Work request: Reproduce the data below verbatim from the line containing "the gas-phase reaction" through its final line, and produce nothing more.

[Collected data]
= Beginning of Section =

compound	symmetry	method	bulk modulus [GPa]	lab value
AcSn3	Pm-3m	DFT-LDA	63	-
chalcopyrite CdGeAs2	-	r2SCAN+rVV10	64	bulk modulus = 69.7 GPa
As2Te3	P-3m1	r2SCAN+rVV10	35	As2Te3 (C2/m): bulk modulus = 24 GPa (powder, high-pressure X-ray diffraction)
Cd2AsI	Pna2_1	r2SCAN+rVV10	31	-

Computed values

the gas-phase dissociative electron attachment e⁻ + Ni(CO)3(CNMe) → Ni(CO)3⁻ + CNMe (CNMe: methyl isocyanide) was studied in ωB97M-V//ωB97X-D3(BJ) (remark: not checked against measurements; the double hybrid and the other functionals disagree), where its thermochemical threshold energy at 0 K equals 0.21 eV.
gaseous Ni(CO)(PMe3) (name: carbonyl(trimethylphosphine)nickel) was studied in ωB97M-V without VV10//ωB97X-D3(BJ), where its dipole moment equals 5.41 D.
Within r²SCAN+rVV10, CoCp(CO)2 adsorbed on fluorinated monoclinic HfO2(-111), with 18.3 F per nm² (coverage 0.76 per nm², intact) (remark: the surface is metastable, as it has a lower form; a bond of the surface opens) is found to have a shortest bond from adsorbate O to surface Hf of 2.32 Å, a largest change in Co-C bond length on adsorption of -0.046 Å, a largest change in C-C bond length on adsorption of 0.040 Å and a largest change in C-O bond length on adsorption of 0.030 Å.
Within DFT (r2SCAN), substitutional F on the O site in amorphous In-Zn-O (In:Zn = 1:5) (mean over sites, Fermi level at the conduction band minimum, against ½F2 and ½O2) (remark: a learned potential made the glass; not checked against measurements; some of its traps are shallow in r2SCAN, and may ionise in a larger cell) is found to have a formation energy (charge -1) of 0.88 eV.
The F_O–Ge_Zr pair in monoclinic ZrO2 (#14) (charge -1, on the O site with 3 Zr at 2.05 to 2.16 Å, atom: Zr with 6 O at 2.05 to 2.25 Å and 1 F at 2.21 Å, 2.2 Å from the defect) was studied in r²SCAN ΔSCF (remark: such values missed their lab check, which had only other elements), where its core-level Zr 3d binding-energy shift (relative to the perfect crystal) equals -0.12 eV, its initial-state part of the Zr 3d shift (relative to the perfect crystal) equals -0.08 eV and its final-state (screening) part of the Zr 3d shift (relative to the perfect crystal) equals -0.04 eV.
Within hybrid DFT (HSE06), a single F-for-O substitution in an amorphous oxide with cation composition In:Ga:Zn = 1:2:1 (at an O site originally bonded to Ga at 1.84 Å, Ga at 1.93 Å, In at 2.10 Å, Zn at 2.30 Å) (remark: a learned potential made the glass; not checked against measurements; one site in one model) is found to have a transition level below conduction band (+1/-1) of -0.31 eV.
the gas-phase reaction GaMe2(NMe2) → GaHMe2 + MeN=CH2 was studied in CCSD(T)//PBE0-D3(BJ) (remark: not checked against measurements), where its reaction enthalpy at 298 K equals 146.2 kJ/mol.
Within DFT (PBEsol), Cd on In's site in zinc-blende InP (F-43m) (charge -1) is found to have an on-site force constant of Cd (in any direction) of 6.2 eV/Å².
Within ωB97M-V//ωB97X-D3(BJ), the gas-phase dissociation Rh(C5Me5)(CO) → Rh(C5Me5) + CO (remark: not checked against measurements; far from the other functionals; a ground state's spin is unsure) is found to have a bond dissociation energy at 0 K of 1.86 eV.
A Ga atom (bonded to 5 O at 1.83 to 2.17 Å) in a-GaZnO (Ga:Zn = 2:1) (defect-free, quenched sample 2) was studied in r²SCAN with semicore states (remark: such values missed their lab check; a learned potential made the glass), where its quadrupole coupling C_Q of ⁷¹Ga equals -22.3 MHz.
Within HSE06 on r²SCAN geometries, an In atom (bonded to 6 O at 2.07 to 2.38 Å) in amorphous In-Ga-Zn oxide (In:Ga:Zn = 4:1:1) (defect-free, quenched sample 3) (remark: such values missed their lab check, which had only other elements; a learned potential made the glass) is found to have a quadrupole coupling C_Q of ¹¹⁵In of 214 MHz.
an extra Ag atom in amorphous Ti35Al15N50 (relaxed from the largest voids, mean over sites) was studied in DFT (r2SCAN) (remark: a learned potential made the glass), where its Bader charge of Ag (at rest) equals -0.11 e, its Bader volume of Ag (at rest) equals 18.8 Å³, its magnetic moment of Ag (at rest) equals 0.0 μB and its distance from Ag to its nearest atom (at rest) equals 2.29 Å.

= End of Section =

Exercise response:
the gas-phase reaction GaMe2(NMe2) → GaHMe2 + MeN=CH2 was studied in CCSD(T)//PBE0-D3(BJ) (remark: not checked against measurements), where its reaction enthalpy at 298 K equals 146.2 kJ/mol.
Within DFT (PBEsol), Cd on In's site in zinc-blende InP (F-43m) (charge -1) is found to have an on-site force constant of Cd (in any direction) of 6.2 eV/Å².
Within ωB97M-V//ωB97X-D3(BJ), the gas-phase dissociation Rh(C5Me5)(CO) → Rh(C5Me5) + CO (remark: not checked against measurements; far from the other functionals; a ground state's spin is unsure) is found to have a bond dissociation energy at 0 K of 1.86 eV.
A Ga atom (bonded to 5 O at 1.83 to 2.17 Å) in a-GaZnO (Ga:Zn = 2:1) (defect-free, quenched sample 2) was studied in r²SCAN with semicore states (remark: such values missed their lab check; a learned potential made the glass), where its quadrupole coupling C_Q of ⁷¹Ga equals -22.3 MHz.
Within HSE06 on r²SCAN geometries, an In atom (bonded to 6 O at 2.07 to 2.38 Å) in amorphous In-Ga-Zn oxide (In:Ga:Zn = 4:1:1) (defect-free, quenched sample 3) (remark: such values missed their lab check, which had only other elements; a learned potential made the glass) is found to have a quadrupole coupling C_Q of ¹¹⁵In of 214 MHz.
an extra Ag atom in amorphous Ti35Al15N50 (relaxed from the largest voids, mean over sites) was studied in DFT (r2SCAN) (remark: a learned potential made the glass), where its Bader charge of Ag (at rest) equals -0.11 e, its Bader volume of Ag (at rest) equals 18.8 Å³, its magnetic moment of Ag (at rest) equals 0.0 μB and its distance from Ag to its nearest atom (at rest) equals 2.29 Å.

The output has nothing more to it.